Kenyan authorities have beefed up security ahead of the International Amateur Athletics Federation (IAAF) World Cross Country Championships starting in the coastal city of Mombasa.
Mombasa police boss, Wilfred Mbithi, said on Wednesday the security agencies have mounted aerial, sea and foot patrols in readiness for the 35th edition of the IAAF World Cross Country
Championships to ensure maximum security during the event.
"We have intensify our patrols and deployed hundreds of police and sniffer dogs as well as horse mounted security patrols to make the event successful," Mbithi said by telephone from Mombasa.
He said criminal activities have decreased drastically following the intensified patrols.
The east African nation is out to allay fears the global athletics event in the port city of Mombasa could be the target of an "unspecified terrorist attack" cited in a U.S. travel alert
last month.
There will be four races, one for men, women, junior men and junior women respectively. All races encompass both individual and team competition.
The short race for men and women that was run between 1998 and 2006 is now scrapped and the World Cross Country Championships are back to one-day format.
Analysts say stiff competition will be expected from Kenya's neighbors -- Tanzania, Eritrea, Ethiopia and Uganda.
Boniface Kiprop, fourth over 10,000m at both the Athens Olympics and 2005 World Championships, leads the Ugandan squad, joined by Moses Kipsiro, the 10,000m African champion.
This season, Kipsiro took a close win in Belfast and was narrowly beaten in a photo finish in LeMans. Tanzanian hopes will
be led by cross country, track and road veterans John Yuda, a two-time World Half Marathon Championships bronze medallist, and Fabiano Joseph, the 2005 World Half Marathon champion Fabiano Joseph, who was second in Belfast and a solid fourth in Edinburgh.
But all eyes, as well as all expectations, will clearly be focused on Kenenisa Bekele, who has managed to make history in each of his five previous appearances at these championships.
Bekele, who has won five consecutive long and short course races, had promised to quit cross-country running after the 2006 World Championships.
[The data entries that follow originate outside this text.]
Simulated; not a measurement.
{"formula": "NiPdS4", "space_group": "C2/c", "property": "band gap", "method": {"name": "HSE06, without phonons or spin–orbit coupling, but for the values that name the coupling", "program": "dft", "known_error": "In our tests on eight compounds of Cr, Fe, Co or Ni without moments, HSE06's gap was always wider than the measured one, by 0.5 to 2.3 eV, about as much as it lay above plain r²SCAN's."}, "notes": ["HSE06's band edges were sought on its k-mesh, at points where the ground state's bands lie at or near their edges, and where its own levels pointed to a narrower gap. So a place that symmetry doesn't fix is usually taken from those bands, and is only rough.", "The change that spin–orbit coupling makes to the gap is from HSE06 made self-consistent with it.", "Coordinates of k are in the reciprocal axes of the conventional cell."], "caution": "The crystal's structure or ground state is in some doubt; see the notes after the results.", "values": {"band_gap_eV": 1.11, "gap_type": "indirect", "valence_top_at": "zone-boundary point k = (1, 0, 0)", "conduction_bottom_at": "near k = (0.41, 0, −0.56)", "least_direct_gap_eV": 1.34, "least_direct_gap_at": "zone-boundary point k = (1, 0, 0)", "band_gap_with_spin_orbit_eV": 1.12, "least_direct_gap_with_spin_orbit_eV": 1.34}, "structure": {"cell": {"a": 12.262, "b": 7.269, "c": 5.463, "beta": 115.7}, "sites": [["Ni", "4c", 0.25, 0.25, 0], ["Pd", "4e", 0, 0.2788, 0.25], ["S", "8f", 0.0696, 0.1884, 0.9457], ["S", "8f", 0.197, 0.3299, 0.5705]], "relaxed_in": "r²SCAN+rVV10", "starting_structure": "a calculated one from the Alexandria database"}, "ground_state": {"method": "r²SCAN+rVV10", "program": "dft", "energy_above_hull_meV_per_atom": 138, "band_gap_eV": 0.0, "magnetic_order": "none"}, "notes_on_the_results": {"notes": ["The structure was relaxed as a metal's, since r²SCAN+rVV10 leaves it no gap.", "The remaining notes are on the crystal's structure and ground state.", "The crystal's relaxation moved far from the starting structure.", "The ground state's bands, in r²SCAN+rVV10, touch or overlap only slightly, and that functional can close a real gap."]}, "run_times": {"this_property": ["HSE06 single point with band energies, 3 runs (12 atoms): from 21 s (36 k-points, bands at 8 k-points) to 25 s (75 k-points, bands at 9 k-points) on 16 vCPUs, summing to 68 s.", "r²SCAN+SOC single point with band energies (12 atoms, 135 k-points, with a search for the band edges over many further k-points): 20 s on 16 vCPUs (AMD EPYC).", "HSE06+SOC single point with band energies (12 atoms, 50 k-points, bands at 3 k-points): 1.7 min on 32 vCPUs (AMD EPYC).", "r²SCAN single point, 2 runs (12 atoms): 9 s (50 k-points) and 19 s (189 k-points) on 4 vCPUs (AMD EPYC).", "r²SCAN single point (12 atoms, 432 k-points): 12 s on 16 vCPUs (AMD EPYC).", "r²SCAN single point with band energies, 3 runs (12 atoms, 224 k-points): from 8 s (bands at 27 k-points) to 16 s (bands at 303 k-points) on 16 vCPUs (AMD EPYC), summing to 34 s.", "Together these used 93 vCPU-minutes."]}}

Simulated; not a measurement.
{"formula": "Li4Ag3SrF12", "space_group": "Im-3", "property": "band gap", "method": {"name": "HSE06, without phonons or spin–orbit coupling", "program": "dft", "known_error": "We have no test on such magnets, and in our tests on 44 magnetic insulators of 3d metals HSE06 missed the measured gap by 0.7 eV on average."}, "notes": ["The least direct gap is taken within one spin.", "HSE06's band edges were sought on its k-mesh, at points where the ground state's bands lie at or near their edges, and where its own levels pointed to a narrower gap. So a place that symmetry doesn't fix is usually taken from those bands, and is only rough.", "Coordinates of k are in the reciprocal axes of the conventional cell.", "The remaining notes are on the crystal's structure and ground state.", "r²SCAN can choose the wrong magnetic order, or give one to a crystal that really has none."], "caution": "The crystal's structure or ground state is in some doubt; see the notes after the results.", "values": {"band_gap_eV": 3.15, "gap_type": "between opposite spins", "valence_top_at": "near k = (0.57, 0, 0.25)", "conduction_bottom_at": "near k = (0.57, 0, 0.25)", "least_direct_gap_eV": 3.67, "least_direct_gap_at": "Γ", "sizes_of_the_largest_moments_within_atomic_spheres_μB": {"Ag": 0.62}}, "structure": {"cell": {"a": 7.614}, "sites": [["Li", "8c", 0.25, 0.25, 0.25], ["Ag", "6b", 0, 0.5, 0.5], ["Sr", "2a", 0, 0, 0], ["F", "24g", 0, 0.185, 0.2948]], "relaxed_in": "r²SCAN", "starting_structure": "a calculated one from the Alexandria database"}, "ground_state": {"method": "r²SCAN", "program": "dft", "energy_above_hull_meV_per_atom": 0, "band_gap_eV": 1.4, "magnetic_order": "ferromagnetic", "kind_of_order_is_decided_in_this_method": false}, "notes_on_the_results": {"notes": ["The valence top is in the majority spin, and the conduction bottom in the other.", "The remaining notes are on the crystal's structure and ground state.", "The magnetic order is undecided, since the lowest states are too close to rank with confidence."]}, "run_times": {"this_property": ["HSE06 single point with band energies (20 atoms, 32 k-points, bands at 2 k-points, spin-polarised): 37 s on 16 vCPUs (Intel Xeon)."]}}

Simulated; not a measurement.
{"formula": "CaIrZn3", "space_group": "Cmcm", "property": "plasma frequency and Fermi velocity", "method": {"name": "r²SCAN", "program": "The DFT code and BoltzTraP2 26.3.1", "known_error": "In our tests on 28 metals, its plasma frequencies missed the measured ones by 13% in the median and were mostly too high, most of all in the magnets Fe and FeSn, at 1.7 and 2.6 times the measured."}, "notes": ["BoltzTraP2 interpolated the bands from 1269 irreducible k-points. The sums over the Fermi surface are at 300 K, without spin–orbit coupling. The plasma frequency is Drude's, unscreened. All electrons are taken to have one mean free path λ, which isn't calculated. Correlations that make electrons heavier are left out."], "caution": "The crystal's structure or ground state is in some doubt; see the notes after the results.", "structure": {"cell": {"a": 5.516, "b": 11.859, "c": 5.501}, "sites": [["Ca", "4c", 0, 0.401, 0.25], ["Ir", "4a", 0, 0, 0], ["Zn", "4c", 0, 0.8142, 0.25], ["Zn", "8g", 0.2398, 0.1427, 0.25]], "relaxed_in": "r²SCAN", "starting_structure": "a calculated one from the Alexandria database"}, "values": {"plasma_frequency_eV": 3.82, "rms_fermi_velocity_1e5_m_per_s": 4.48, "resistivity_times_mean_free_path_1e-16_ohm_m2": 16.6, "lowest_plasma_frequency_eV": 3.73, "highest_plasma_frequency_eV": 3.92, "resistivity_times_mean_free_path_along_best_axis_1e-16_ohm_m2": 16.3, "resistivity_times_mean_free_path_along_worst_axis_1e-16_ohm_m2": 17.3}, "ground_state": {"method": "r²SCAN", "program": "dft", "energy_above_hull_meV_per_atom": 100, "magnetic_order": "none"}, "notes_on_the_results": {"notes": ["The plasma frequency is 3.92 eV along a, 3.82 along b and 3.73 along c, with a root mean square of 3.82. On their own k-mesh, these sums have 0.50 states per eV and atom at the Fermi level.", "The resistivity times λ is 16.3 × 10⁻¹⁶ Ω m² along a, 16.3 along c and 17.3 along b, with a harmonic mean of 16.6.", "The remaining notes are on the crystal's structure and ground state.", "Another structure of this formula, one from OQMD in space group P4/nmm, lies 60 meV per atom below the crystal."]}, "run_times": {"this_property": ["r²SCAN single point with band energies, 7 runs (10 atoms, 256 k-points): from 9 s (bands at 483 k-points) to 46 s (bands at 1,269 k-points) on 16 vCPUs, summing to 3.1 min.", "BoltzTraP2, band interpolation and Boltzmann transport, 4 runs (10 atoms): from 4 s (6 bands, 80 irreducible k-points) to 9 s (7 bands, 1,269 irreducible k-points) on 4 vCPUs (Intel Xeon), summing to 21 s.", "Together these used 51 vCPU-minutes."]}}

However, he changed his mind and will compete in Mombasa after all.
Eritrea, second in the long course team race last year, will be led by Zersenay Tadesse, the reigning World Road Running champion.
Fourth last year and the silver medallist the year before, the 25-year-old will be counting on a trio of his 2006 teammates who
all finished in the top-10 last year to keep the pressure on Ethiopia - Yonas Kifle, Ali Abdallah, and Tesfayohannes Mesfen.